*DESCRIPTION OF THE TASK*
Where a line of the following data contains the string "level", include it in the tally. Report the total alone.

*STORED DATA*
• • • •

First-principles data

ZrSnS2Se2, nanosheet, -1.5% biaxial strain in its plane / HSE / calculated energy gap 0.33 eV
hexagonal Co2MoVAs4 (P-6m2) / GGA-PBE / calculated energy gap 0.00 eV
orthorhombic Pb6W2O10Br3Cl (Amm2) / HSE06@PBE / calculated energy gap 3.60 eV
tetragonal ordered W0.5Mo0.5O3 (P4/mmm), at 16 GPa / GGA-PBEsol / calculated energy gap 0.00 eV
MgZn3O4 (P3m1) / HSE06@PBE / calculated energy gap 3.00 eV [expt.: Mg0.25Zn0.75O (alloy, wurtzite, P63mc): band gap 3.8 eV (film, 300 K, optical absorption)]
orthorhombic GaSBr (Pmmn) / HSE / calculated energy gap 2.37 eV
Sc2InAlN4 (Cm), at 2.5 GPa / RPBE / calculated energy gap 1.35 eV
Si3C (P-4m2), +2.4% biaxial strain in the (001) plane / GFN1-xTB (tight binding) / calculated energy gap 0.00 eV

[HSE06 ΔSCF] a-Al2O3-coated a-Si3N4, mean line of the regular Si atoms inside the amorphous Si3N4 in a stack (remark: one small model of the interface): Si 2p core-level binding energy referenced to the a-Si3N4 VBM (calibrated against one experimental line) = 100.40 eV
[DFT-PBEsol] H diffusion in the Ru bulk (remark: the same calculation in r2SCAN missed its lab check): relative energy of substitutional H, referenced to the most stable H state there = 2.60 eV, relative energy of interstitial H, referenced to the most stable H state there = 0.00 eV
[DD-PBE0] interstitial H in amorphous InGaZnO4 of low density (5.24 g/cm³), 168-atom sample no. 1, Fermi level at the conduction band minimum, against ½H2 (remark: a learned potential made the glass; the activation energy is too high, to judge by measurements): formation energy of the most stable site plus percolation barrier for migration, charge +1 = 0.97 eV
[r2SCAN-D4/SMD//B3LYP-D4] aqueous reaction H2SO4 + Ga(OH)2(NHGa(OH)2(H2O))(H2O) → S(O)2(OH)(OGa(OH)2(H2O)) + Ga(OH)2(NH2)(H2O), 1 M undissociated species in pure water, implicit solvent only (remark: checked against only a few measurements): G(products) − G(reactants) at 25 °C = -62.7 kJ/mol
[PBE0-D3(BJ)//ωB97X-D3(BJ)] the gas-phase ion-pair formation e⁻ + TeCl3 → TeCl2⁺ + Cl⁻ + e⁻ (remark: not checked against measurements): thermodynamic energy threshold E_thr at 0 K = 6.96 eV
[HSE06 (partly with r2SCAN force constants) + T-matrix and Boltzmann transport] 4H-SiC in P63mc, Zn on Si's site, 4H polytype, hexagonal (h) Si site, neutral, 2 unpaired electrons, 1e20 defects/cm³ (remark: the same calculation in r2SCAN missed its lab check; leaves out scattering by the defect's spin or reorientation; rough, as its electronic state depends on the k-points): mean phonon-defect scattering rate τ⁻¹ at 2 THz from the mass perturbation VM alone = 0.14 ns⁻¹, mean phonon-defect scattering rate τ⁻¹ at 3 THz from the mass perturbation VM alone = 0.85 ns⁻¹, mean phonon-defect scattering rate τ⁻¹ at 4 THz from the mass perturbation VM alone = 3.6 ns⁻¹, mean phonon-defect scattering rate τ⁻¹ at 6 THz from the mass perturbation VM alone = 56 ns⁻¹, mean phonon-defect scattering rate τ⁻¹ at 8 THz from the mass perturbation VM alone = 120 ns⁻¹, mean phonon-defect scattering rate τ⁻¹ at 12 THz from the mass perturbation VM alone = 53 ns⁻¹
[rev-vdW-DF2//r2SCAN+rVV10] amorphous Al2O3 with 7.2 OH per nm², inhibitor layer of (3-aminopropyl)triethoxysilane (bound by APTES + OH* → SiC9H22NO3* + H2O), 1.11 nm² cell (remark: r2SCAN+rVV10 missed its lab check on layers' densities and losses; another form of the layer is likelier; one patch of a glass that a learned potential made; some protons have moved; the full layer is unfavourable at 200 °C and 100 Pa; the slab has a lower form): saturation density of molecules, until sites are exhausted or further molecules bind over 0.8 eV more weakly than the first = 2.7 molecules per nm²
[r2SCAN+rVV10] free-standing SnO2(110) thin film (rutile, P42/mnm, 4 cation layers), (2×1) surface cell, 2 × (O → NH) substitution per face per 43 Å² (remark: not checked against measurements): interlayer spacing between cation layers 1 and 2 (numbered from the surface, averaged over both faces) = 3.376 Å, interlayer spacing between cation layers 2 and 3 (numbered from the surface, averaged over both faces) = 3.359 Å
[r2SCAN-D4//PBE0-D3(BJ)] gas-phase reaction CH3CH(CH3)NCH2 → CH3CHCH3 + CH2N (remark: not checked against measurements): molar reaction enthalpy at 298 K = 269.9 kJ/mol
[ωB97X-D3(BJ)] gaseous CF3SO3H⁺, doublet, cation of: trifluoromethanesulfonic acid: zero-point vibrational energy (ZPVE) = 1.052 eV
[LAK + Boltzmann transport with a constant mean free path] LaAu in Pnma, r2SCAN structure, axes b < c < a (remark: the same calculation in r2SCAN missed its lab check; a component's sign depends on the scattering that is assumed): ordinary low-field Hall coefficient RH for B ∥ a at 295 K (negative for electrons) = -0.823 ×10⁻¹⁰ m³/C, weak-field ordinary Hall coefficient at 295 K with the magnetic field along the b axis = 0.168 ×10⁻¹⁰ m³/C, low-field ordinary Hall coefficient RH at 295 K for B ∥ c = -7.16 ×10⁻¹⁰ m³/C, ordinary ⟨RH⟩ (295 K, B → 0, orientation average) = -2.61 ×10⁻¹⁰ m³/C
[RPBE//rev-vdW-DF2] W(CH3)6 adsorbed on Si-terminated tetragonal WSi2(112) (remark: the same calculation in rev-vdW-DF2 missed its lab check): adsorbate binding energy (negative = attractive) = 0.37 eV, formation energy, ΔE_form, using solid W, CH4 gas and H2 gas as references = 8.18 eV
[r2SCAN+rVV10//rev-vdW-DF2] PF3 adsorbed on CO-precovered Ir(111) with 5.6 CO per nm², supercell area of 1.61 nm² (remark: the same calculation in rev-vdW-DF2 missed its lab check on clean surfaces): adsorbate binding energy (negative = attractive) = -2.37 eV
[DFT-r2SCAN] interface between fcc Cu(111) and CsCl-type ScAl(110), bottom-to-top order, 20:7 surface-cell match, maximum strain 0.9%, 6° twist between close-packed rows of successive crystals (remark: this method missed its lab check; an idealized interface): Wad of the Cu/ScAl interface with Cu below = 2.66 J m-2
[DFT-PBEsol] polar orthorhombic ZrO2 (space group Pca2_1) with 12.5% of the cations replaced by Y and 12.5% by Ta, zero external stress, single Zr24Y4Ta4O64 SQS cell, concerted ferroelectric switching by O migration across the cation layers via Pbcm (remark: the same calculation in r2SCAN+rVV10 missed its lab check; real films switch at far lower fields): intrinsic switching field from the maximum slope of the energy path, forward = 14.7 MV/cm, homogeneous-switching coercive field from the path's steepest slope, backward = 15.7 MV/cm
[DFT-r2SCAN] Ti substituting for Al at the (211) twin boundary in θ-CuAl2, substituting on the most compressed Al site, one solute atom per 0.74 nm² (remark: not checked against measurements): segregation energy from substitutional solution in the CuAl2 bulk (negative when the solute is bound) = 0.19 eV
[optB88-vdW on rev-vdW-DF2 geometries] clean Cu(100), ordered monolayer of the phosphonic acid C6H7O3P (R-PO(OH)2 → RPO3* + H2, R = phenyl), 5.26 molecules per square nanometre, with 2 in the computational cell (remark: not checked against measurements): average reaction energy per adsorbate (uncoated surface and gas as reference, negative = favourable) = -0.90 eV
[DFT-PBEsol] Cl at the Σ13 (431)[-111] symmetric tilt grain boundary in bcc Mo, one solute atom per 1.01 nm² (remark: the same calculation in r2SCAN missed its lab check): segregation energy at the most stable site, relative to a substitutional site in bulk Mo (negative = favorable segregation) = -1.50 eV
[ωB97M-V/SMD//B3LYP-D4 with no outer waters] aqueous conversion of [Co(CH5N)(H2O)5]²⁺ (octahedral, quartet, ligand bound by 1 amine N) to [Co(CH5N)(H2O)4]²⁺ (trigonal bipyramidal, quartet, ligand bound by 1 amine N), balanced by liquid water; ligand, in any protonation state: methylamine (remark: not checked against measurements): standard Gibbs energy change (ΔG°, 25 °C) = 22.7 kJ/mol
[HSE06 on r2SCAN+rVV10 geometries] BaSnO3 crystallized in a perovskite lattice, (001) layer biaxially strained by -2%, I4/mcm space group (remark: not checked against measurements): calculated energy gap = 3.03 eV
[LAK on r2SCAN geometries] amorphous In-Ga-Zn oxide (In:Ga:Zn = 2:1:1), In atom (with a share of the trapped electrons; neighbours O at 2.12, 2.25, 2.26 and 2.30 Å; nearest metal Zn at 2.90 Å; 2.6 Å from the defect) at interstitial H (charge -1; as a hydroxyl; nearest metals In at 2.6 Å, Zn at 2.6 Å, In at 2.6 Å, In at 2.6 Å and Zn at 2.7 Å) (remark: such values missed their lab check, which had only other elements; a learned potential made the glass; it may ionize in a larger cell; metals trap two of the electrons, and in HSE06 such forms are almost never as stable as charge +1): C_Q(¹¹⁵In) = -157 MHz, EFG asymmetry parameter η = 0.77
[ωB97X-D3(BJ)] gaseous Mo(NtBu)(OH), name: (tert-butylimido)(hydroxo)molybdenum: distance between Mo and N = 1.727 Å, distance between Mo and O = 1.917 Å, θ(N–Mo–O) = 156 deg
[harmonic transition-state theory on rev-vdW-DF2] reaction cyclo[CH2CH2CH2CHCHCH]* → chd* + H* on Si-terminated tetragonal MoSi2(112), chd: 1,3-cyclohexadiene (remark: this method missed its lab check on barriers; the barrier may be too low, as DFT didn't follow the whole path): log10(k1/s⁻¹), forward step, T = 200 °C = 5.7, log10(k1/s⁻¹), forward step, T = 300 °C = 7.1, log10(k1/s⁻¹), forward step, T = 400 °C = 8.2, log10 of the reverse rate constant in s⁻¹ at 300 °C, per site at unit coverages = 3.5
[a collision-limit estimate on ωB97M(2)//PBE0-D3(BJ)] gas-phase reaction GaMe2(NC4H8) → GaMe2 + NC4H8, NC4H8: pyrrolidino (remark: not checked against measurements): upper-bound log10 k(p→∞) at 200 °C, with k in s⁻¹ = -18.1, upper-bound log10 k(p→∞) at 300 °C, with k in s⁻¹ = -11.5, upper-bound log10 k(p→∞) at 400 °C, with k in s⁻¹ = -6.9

• • • •

*RESULT FOR THIS EXERCISE*
2